Beaton’s short auto-bio comics chronicling her yearly return back to her family’s home in maritime Canada have become one of my favorite holiday traditions. Rendered in a sketchy style and a four-panel grid, each comic strip is a single moment in time that are sweet and funny in a way that doesn’t require landing a punchline. The affection and love Beaton has for her family shines through, and somehow she can make all these comedic strips about her family members without ever making them the butt of the joke. Instead of the underlying message being ‘look at my dumb family, aren’t they crazy?’ you get the feeling that Beaton’s inviting you in to appreciate the occasional silliness of her family’s antics while asking ‘aren’t my ridiculous family totally great?’
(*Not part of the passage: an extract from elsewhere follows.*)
Relaxed surfaces of Sc5N4Zr (P63/mmc)

Miller indices refer to the conventional cell with roughly a = 3.2 Å, c = 30.8 Å. A slab's termination, or an adsorbate's site, needn't be the most stable one. Unless it was free, the lattice is the bulk crystal's, which may come from another functional.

If you want to read these for maximum effect, my recommendation is starting with the 2013 holiday compilation, then going on to last year’s comics, before finally reading this year’s. That’s not because Beaton has managed to insert complicated continuity into brief holiday strips, but because reading in order lets you get to know her family members and enhances the pleasure of reading later strips. It also makes the final strip of this year, when Beaton has moved back from Toronto to live in her home town, so full of pathos. Every other year’s compilation ends with leaving the Maritimes behind, but now she’s there for good. Seriously, you guys, if you’ve ever lived away from your family, you will feel so many feelings.
Speaking of Kate Beaton projects, there’s a new picture book coming up later this year. King Baby! He’s a king, but he’s also a baby! My six-year-old cousin adored The Princess and the Pony from Beaton, and I’m sure she’ll dig this one too.
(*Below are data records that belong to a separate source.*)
Relaxed structures from a DFT study of the aqueous equilibrium [AsO(OH)2]⁻ ⇌ [AsO2(OH)]²⁻ + H⁺

They can include metastable forms and fragments. Learned potentials proposed many of the starting structures.

A dissolved species (1 As, 1 H and 3 O atoms, charge -2, singlet), relaxed in B3LYP-D4 in a continuum of water:
5
pbc="F F F"
As 0.243 -0.592 0.531
O -0.251 1.219 -0.036
O 0.833 -1.193 -0.992
O -1.394 -1.163 0.623
H 0.57 1.729 -0.126

A dissolved species (1 As, 1 H and 3 O atoms, charge -2, singlet), relaxed in B3LYP-D4 in a continuum of water:
5
pbc="F F F"
As 0.31 0.427 -0.788
O -1.327 -0.295 -0.011
O 1.333 -0.968 -0.593
O 0.785 1.473 0.52
H -1.101 -0.638 0.872

A dissolved species with 12 outer waters (1 As, 25 H and 15 O atoms, charge -2, singlet), relaxed in B3LYP-D4 in a continuum of water:
41
pbc="F F F"
As 0.325 -0.45 1.898
O 0.312 1.456 1.727
O 0.928 -0.838 0.285
O -1.408 -0.642 1.714
H 1.25 1.757 1.778
O -2.033 -3.215 1.26
H -1.417 -3.385 0.52
H -1.831 -2.262 1.48
O -2.618 0.39 -0.378
H -2.061 1.174 -0.577
H -2.159 -0.008 0.428
O 3.54 -0.23 0.335
H 2.578 -0.515 0.311
H 3.719 0.081 -0.579
O -2.153 -1.626 -2.17
H -2.341 -0.882 -1.541
H -1.456 -2.157 -1.716
O 3.064 2.065 1.739
H 3.269 2.809 1.153
H 3.304 1.254 1.216
O -0.516 -0.428 -3.958
H -1.164 -0.899 -3.366
H -0.056 -1.133 -4.436
O 0.985 0.676 -1.898
H 0.484 0.236 -2.623
H 0.907 0.086 -1.085
O -2.962 0.206 3.642
H -2.368 -0.145 2.899
H -3.829 0.337 3.23
O 3.655 0.791 -2.299
H 2.662 0.752 -2.248
H 3.899 0.131 -2.964
O -1.378 2.539 3.624
H -2.01 1.791 3.71
H -0.731 2.204 2.957
O -0.12 -2.946 -0.832
H 0.332 -2.149 -0.39
H 0.571 -3.416 -1.32
O -0.693 2.468 -0.604
H -0.111 1.954 -1.21
H -0.369 2.171 0.284

A dissolved species with 12 outer waters (1 As, 25 H and 15 O atoms, charge -2, singlet), relaxed in B3LYP-D4 in a continuum of water:
41
pbc="F F F"
As 1.388 -0.22 -0.59
O 1.239 1.674 -0.385
O 0.716 -0.26 -2.212
O 0.005 -0.667 0.395
H 1.479 1.888 0.549
O -2.044 0.895 0.919
H -1.899 1.658 0.32
H -1.257 0.296 0.714
O 0.64 -1.953 2.585
H 0.08 -2.753 2.52
H 0.433 -1.457 1.729
O 1.91 2.115 2.293
H 1.685 3.002 2.612
H 1.426 1.497 2.901
O -1.189 2.761 -1.052
H -0.288 2.436 -0.799
H -1.471 2.101 -1.726
O -1.453 -2.697 -0.463
H -1.06 -2.886 -1.342
H -0.918 -1.903 -0.153
O -1.689 0.599 -2.745
H -2.298 0.026 -2.257
H -0.765 0.249 -2.513
O 2.46 0.059 -4.171
H 2.487 -0.801 -4.615
H 1.807 -0.066 -3.415
O -0.039 -2.716 -2.919
H -0.591 -2.597 -3.706
H 0.265 -1.789 -2.672
O -1.931 1.53 3.52
H -2.678 1.083 3.946
H -2.013 1.31 2.549
O 0.557 0.424 3.983
H -0.361 0.772 3.882
H 0.534 -0.475 3.577
O 2.65 3.106 -2.216
H 2.151 2.594 -1.528
H 2.72 4 -1.853
O -1.032 -4.165 1.802
H -1.17 -3.728 0.921
H -0.485 -4.941 1.613

A dissolved species with 12 outer waters (1 As, 25 H and 15 O atoms, charge -2, singlet), relaxed in B3LYP-D4 in a continuum of water:
41
pbc="F F F"
As 0.78 0.609 0.862
O -0.309 1.952 0.087
O 1.363 -0.123 -0.646
O -0.564 -0.433 1.289
H 0.278 2.683 -0.21
O -2.752 -3.397 -0.284
H -2.493 -3.842 -1.104
H -2.659 -2.423 -0.478
O 1.355 -2.829 -0.677
H 0.751 -3.052 0.07
H 1.372 -1.831 -0.662
O -0.469 -0.439 -2.612
H -0.354 -1.379 -2.867
H 0.21 -0.302 -1.89
O -2.123 0.33 3.241
H -1.514 0.009 2.496
H -2.977 -0.092 3.069
O 4.004 -0.633 -0.3
H 3.034 -0.432 -0.413
H 4.409 0.226 -0.11
O 2.384 1.701 -2.288
H 3.337 1.532 -2.321
H 2.016 0.999 -1.668
O -0.48 -3.088 1.402
H -1.276 -3.32 0.876
H -0.483 -2.085 1.405
O -2.395 -0.733 -0.611
H -1.728 -0.591 0.13
H -1.838 -0.61 -1.414
O -0.001 -3.219 -2.986
H 0.488 -3.161 -2.12
H -0.817 -3.7 -2.781
O 0.027 4.213 3.522
H -0.69 3.744 3.023
H -0.215 5.15 3.474
O -1.893 2.866 2.105
H -2.078 2.023 2.581
H -1.346 2.57 1.331
O 1.533 3.883 -0.902
H 1.945 3.145 -1.422
H 2.168 4.076 -0.197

Also of interest for those of you have dig all-ages comics (or just have young cousins who dig them): the first excerpt of Raina Telgemeier’s new book Ghosts that will be hitting bookshelves in the fall, and Goldie Vance, a new miniseries about the titular girl solving mysteries in a ’60s hotel from Hope Lars0n and Brittney Williams.
Let’s break down all the things that have me excited about Goldie Vance: 1) the only thing better about a girl-detective story is when the protagonist is a person of color and has an awesome old-timey name like Goldie, 2) the character style of a fun fictional ’60s Florida resort town with all the fun colors of that era, 3) art by Britney Williams, the artist on the new Patsy Walker series from Marvel and also did that completely badass DC Universe redesign set in an alternate 19th century Japan fanart.
If this column has just been too upbeat for you, don’t worry, I’ve got something to satisfy your January need for the sadder parts of life. This article explores These Memories Won’t Last by Sutu, an interactive comic about the fragility of memory and the cartoonist’s grandfather’s slide into dementia. My grandmother passed away last year after a long struggle with Alzheimer’s, and, wow, just reading the interview about the comic was a little devastating to me. I’m saving this one, along with Lucy Knisley’s graphic novel Displacement for a time when I’m feeling a little less vulnerable, but they both look like lovely works about the strange sadness of seeing your grandparents drift away from you.